As if still joking, he told the business community that he was willing to copy the programs of his predecessor and his rivals if they would benefit the country.

Mistresses, annulled

He admitted being a womanizer and turned to the audience saying most of the men in the room have their own mistresses.

“I’m (My marriage has been) annulled. What am I supposed to do with my thing? Let it stand forever?” he said.

Duterte was reported to have at least four girlfriends, apart from his common-law wife Honeylet Avanceña. His marriage to Elizabeth Zimmerman, mother of his three children, was annulled in 1998.

In between anecdotes and self-deprecating jokes, he went back to his platform, which he said included doubling the salary of policemen who at a minimum get P14,000 a month.

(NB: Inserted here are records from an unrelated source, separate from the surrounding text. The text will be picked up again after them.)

Computed values

The (1 0 0) facet of tantalum pentoxide (Ta2O5) [Pmmn, orthorhombic] (thickness t = 9.7 Å) was studied in revPBE (remark: doubtful: it includes the strain energy of another functional's geometry), where its surface energy equals 0.64 J/m2.

a (1 1 0)-oriented rock salt scandium nitride surface (thickness t = 11.1 Å) was studied in DFT-PBE (remark: doubtful: it includes the strain energy of another functional's geometry), where its surface energy equals 2.74 J/m2.

Within DFT-PBEsol, a (1 1 0)-oriented Mo1 Ti1 surface [Pm-3m, cubic] (thickness t = 4.4 Å) is found to have a surface energy of 2.40 J/m2.

Within PET-MAD-S 1.6 (machine-learned potential), a (1 0 0)-oriented Cu5 Ni1 surface [C2/m, monoclinic] (thickness t = 8.2 Å) is found to have a surface energy of 1.70 J/m2.

a (11-20)-oriented Al1 H6 La1 surface [R-3m, rhombohedral] (thickness t = 6.4 Å) was studied in DFT-r2SCAN (remark: doubtful: it includes the strain energy of another functional's geometry), where its surface energy equals 0.50 J/m2.

Within PBE+D3(BJ), a (0 1 0)-oriented Ge1 N4 Si2 surface [P2_1/m, monoclinic] (thickness t = 7.4 Å) (remark: doubtful: it includes the strain energy of another functional's geometry) is found to have a surface energy of 2.74 J/m2.

Within DFT-PBE, a (0 1 0)-oriented Cd1 Mg1 Se2 surface [Pmn2_1, orthorhombic] (thickness t = 8.5 Å) (remark: doubtful: it includes the strain energy of another functional's geometry) is found to have a surface energy of 0.28 J/m2.

a (1 0 0)-oriented As1 Ga3 P2 surface [I-4m2, tetragonal] (thickness t = 3.9 Å) was studied in MS2 (remark: doubtful: it includes the strain energy of another functional's geometry), where its surface energy equals 0.65 J/m2.

The (100) surface of IrCoGeSi [P21] (14.1 Å film) was studied in MACE-MPA-0 (machine-learned potential), where its surface energy equals 1.24 J/m2.

Within r2SCAN+rVV10, the (1 0 0) facet of thorium diantimonide (ThSb2) [P4/nmm, tetragonal] (thickness t = 4.4 Å) (remark: doubtful: it includes the strain energy of another functional's geometry) is found to have a surface energy of 0.96 J/m2.

Within DFT-PBE, a (11-20)-oriented Al1 As2 Sc1 surface [R-3m, rhombohedral] (thickness t = 7.6 Å) is found to have a surface energy of 0.79 J/m2.

Within MS2, the (11-20) facet of lithium gallium selenide (LiGaSe2) [R3m, rhombohedral] (thickness t = 10.1 Å) (remark: doubtful: it includes the strain energy of another functional's geometry) is found to have a surface energy of 0.26 J/m2.

Within DFT-PBEsol, the (110) surface of WMo2 [I4/mmm] (8.9 Å film) is found to have a surface energy of 3.28 J/m2.

The (11-20) facet of beryllium (Be) [P6_3/mmc, hexagonal] (thickness t = 10.2 Å) was studied in DFT-PBE, where its surface energy equals 2.08 J/m2. As measured, Be (hcp, P63/mmc) has a mean surface energy of 1 J/m².

a (1 0 0)-oriented Co1 Si2 Ti1 Zr1 surface [I-4m2, tetragonal] (thickness t = 7.6 Å) was studied in DFT-r2SCAN (remark: doubtful: it includes the strain energy of another functional's geometry), where its surface energy equals 1.96 J/m2.

Within WC, a (0 0 1)-oriented body-centered cubic molybdenum surface (thickness t = 9.4 Å) (remark: doubtful: it includes the strain energy of another functional's geometry) is found to have a surface energy of 3.62 J/m2. In experiments on Mo (bcc, Im-3m), the mean surface energy is 2.2 J/m².

Within DFT-PBE, a (0 0 1)-oriented Si4 Ti1 V1 surface [P2/c, monoclinic] (thickness t = 5.8 Å) (remark: doubtful: it includes the strain energy of another functional's geometry) is found to have a surface energy of 2.00 J/m2.

The (010) surface of Ba2LaNbO6 [C2/m] (9.1 Å film) was studied in DFT-PBE (remark: doubtful: it includes the strain energy of another functional's geometry), where its surface energy equals 1.13 J/m2.

The (100) surface of HfTiO4 [P-421m] (4.7 Å film) was studied in DFT-PBE (remark: doubtful: it includes the strain energy of another functional's geometry), where its surface energy equals 0.91 J/m2.

a (10-10)-oriented Ni1 Ru1 surface [R-3m, rhombohedral] (thickness t = 5.2 Å) was studied in SevenNet-0 (machine-learned potential), where its surface energy equals 2.43 J/m2.

a (11-20)-oriented Ca1 N1 P1 Zr1 surface [R3m, rhombohedral] (thickness t = 3.5 Å) was studied in BLYP (remark: doubtful: it includes the strain energy of another functional's geometry), where its surface energy equals 0.54 J/m2.

The (101) surface of NbS2 [P42/mnm] (8.7 Å film) was studied in PET-OMAD-S (machine-learned potential), where its surface energy equals 0.61 J/m2.

Within DFT-PBE, a (0 1 0)-oriented Hf1 S4 Ti1 surface [Pc, monoclinic] (thickness t = 12.4 Å) is found to have a surface energy of 0.74 J/m2.

Within DFT-PBEsol, a (1 1 0)-oriented Al1 In1 N2 surface [I-42d, tetragonal] (thickness t = 5.0 Å) (remark: doubtful: it includes the strain energy of another functional's geometry) is found to have a surface energy of 1.94 J/m2.

Within DFT (LDA), a (11-20)-oriented C1 Ge1 Si4 surface [P3m1, trigonal] (thickness t = 3.6 Å) (remark: doubtful: it includes the strain energy of another functional's geometry) is found to have a surface energy of 0.81 J/m2.

Within DFT-r2SCAN, a (1 1 0)-oriented Ge1 Ru1 surface [Pm-3m, cubic] (thickness t = 8.5 Å) (remark: doubtful: it includes the strain energy of another functional's geometry) is found to have a surface energy of 1.31 J/m2.

a (11-20)-oriented theta-tantalum nitride surface (thickness t = 10.2 Å) was studied in PET-OMAD-S (machine-learned potential), where its surface energy equals 3.05 J/m2.

Within rVV10, a (0 0 1)-oriented orthorhombic iridium monosilicide surface (thickness t = 12.5 Å) (remark: doubtful: it includes the strain energy of another functional's geometry) is found to have a surface energy of 2.39 J/m2.

Within PET-MAD-S 1.6 (machine-learned potential), the (010) surface of monoclinic CuF2 [P21/c] (4.6 Å film) is found to have a surface energy of 0.87 J/m2.

Within SevenNet-l3i5 (machine-learned potential), a (0 0 1)-oriented rock salt silver bromide surface (thickness t = 11.7 Å) is found to have a surface energy of 0.09 J/m2.

Within rigid-ion Morse (force field), the (110) surface of Li2SiO3 [Cmc21] (4.6 Å film) is found to have a surface energy of 1.79 J/m2.

a (1 0 0)-oriented Al1 Na1 Si1 surface [P4/nmm, tetragonal] (thickness t = 6.1 Å) was studied in MACE-MPA-0 (machine-learned potential), where its surface energy equals 0.67 J/m2.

He told the businessmen about a provision in the Constitution on granting a pardon. “In the Constitution, it says the President can grant conditional or absolute pardon or grant amnesty with the concurrence of Congress,” he said.

“When a police officer is caught in a cross fire and fired at a civilian. I will sign, ‘Pardon is given to … I don’t mind giving  5,000 pardons a day.”

He said that he would even do it to himself. “After six years,  ‘Pardon is hereby given to Rodrigo Duterte for the crime of multiple murder, signed by Rodrigo Duterte,” he said drawing  laughter.

Duterte also warned Congress, the Commission on Human Rights and Office of the Ombudsman against stopping him.

“We have many lawyers. I still have my decency. Congress, the Commission on Human Rights and the Ombudsman must not stop me because I have a task to do, a very important one for this nation, especially for the protection of women and children,” he said.

 

Gunfighter

Duterte shared how violent a ruler he could be. “I slap people in public, especially erring policemen. I can even challenge them to a duel. I am a gunfighter,” he said.

The Davao City mayor, who many times pronounced he subscribes to socialism, announced for the first time during the event that he would stop the land reform program of the government since it had served only the landlords.

In an interview afterward, Duterte took a step back and said land reform would be further reviewed.

He also remarked about cutting down on infrastructure projects except the mass transit system, which he said the public badly needed.

 

Priority

His priority, he said, would be peace and order, education, and health.

After Duterte’s speech took most of the time, a scheduled question-and-answer portion in the program has been canceled by the MBC organizers.